Jeremy Warner: House price correction is not over yet


Outlook One swallow does not a summer make, and although there has been quite a lot of positive data on the housing market of late, it would be unwise to read too much into yesterday's unexpectedly strong Halifax house price survey.

As Halifax points out, there were several positive months during the last housing downturn of the early 1990s. This one too is likely to prove a temporary blip. Housing transactions remain at exceptionally depressed levels, making the sampling data small and unreliable. Mortgage approvals were down 22 per cent year on year in the latest Bank of England figures. What's more, there is a shortage in supply of the sort of desirable properties that cash buyers are after. Many potential sellers will wait until prices recover before putting their houses on the market. Those that do come on the market, particularly in the posher areas of London, continue to be highly sought after, so much so that there has been an unwelcome return of the practice of gazumping for some of the more expensive properties.
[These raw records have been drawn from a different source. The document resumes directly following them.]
First-principles data

Ti2TaNi2Al11 in P4mm, neutral Al vacancy (site 7 of 7), 32-atom cell, from the pure elements / GGA-PBE / defect formation energy 0.4 eV
hexagonal diamond Si, neutral monovacancy (V_Si), 36-atom supercell, elemental reference states / PET-MAD-S 1.6 (machine-learned potential) / defect formation energy 4.1 eV [lab value: Si (Fd-3m): vacancy formation energy 3.6 eV (error 0.5 eV)]
AlAsIn₃P₃ in Pm, No. 6, neutral In vacancy (V_In) (site 1 of 3), 32-atom supercell, elemental reference states / LDA (remark: doubtful: it includes the strain energy of another functional's geometry) / defect formation energy 4.6 eV
GaIn₃Se₃Te in P3m1, No. 156, neutral In vacancy (V_In) (site 1 of 3), 32-atom supercell, elemental reference states / PBE+D3(BJ) (remark: doubtful) / defect formation energy 2.3 eV
Pb₃Se₂Te in Immm, No. 71, neutral Pb vacancy (V_Pb) (site 2 of 2), 30-atom supercell, elemental reference states / WC (remark: doubtful: it includes the strain energy of another functional's geometry) / defect formation energy 2.1 eV
Se in P3₁21, No. 152, neutral interstitial Cu (Cuᵢ), 27-atom supercell, elemental reference states / r²SCAN (remark: doubtful: it includes the strain energy of another functional's geometry) / defect formation energy 1.7 eV
γ-Ge₃N₄, neutral Ge vacancy (V_Ge) (6-fold site), N-rich limit, 28-atom supercell / GGA-PBEsol (remark: doubtful) / defect formation energy 7.4 eV
Al, neutral interstitial N (Nᵢ), 27-atom supercell, elemental reference states / SevenNet-0 (machine-learned potential) / defect formation energy -0.7 eV
Al₄S₂SeTe, neutral Te vacancy (V_Te) in a sheet, 32-atom supercell, elemental reference states / LAK (remark: doubtful: it includes the strain energy of another functional's geometry) / defect formation energy 2.0 eV
Hg2ZnTe3 in C2, neutral O interstitial, 24-atom cell, from the pure elements / r²SCAN+rVV10 (remark: doubtful: it includes the strain energy of another functional's geometry) / defect formation energy -1.1 eV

Where there is no shortage of supply and prices are still falling precipitously, such as new build and in economically depressed areas of the country, there are very few transactions, so these areas of the market have little impact on the survey data.

With unemployment set to continue rising strongly for at least the next year, together with increased levels of repossession, it is quite hard to see a sustained, nationwide recovery in house prices being established any time soon. Historically, employment has been a big factor in determining house price trends. It would be unusual, to put it mildly, for house prices to rise while unemployment is growing.

You need a big deposit to get a mortgage these days, yet the nominal cost of a mortgage has never been lower, making housing very affordable. Also on the positive side, as long as deposit rates are as low as they are, property looks as good a use of your money as any. Yet rates are eventually going to start rising again, and with them the costs of servicing a loan.

The most reliable yardstick for judging house prices has always been their relationship with average earnings. The long-run average is about four times earnings. During the boom, this ratio rose to unsustainably high levels. Yet the fall in house prices so far, combined with continued growth in average earnings in the meantime, has since returned the ratio to pretty close to trend.

This doesn't necessarily mean house prices are about to bottom out. All markets tend to overshoot on the upside, and undershoot on the downside. Housing is little different. During the last downturn there was a very considerable overshoot, when the ratio fell to substantially below its long-run average, before prices bottomed. I'm sticking with the view that house prices will fall at least 30 per cent peak to trough. So far we have had only 22 per cent.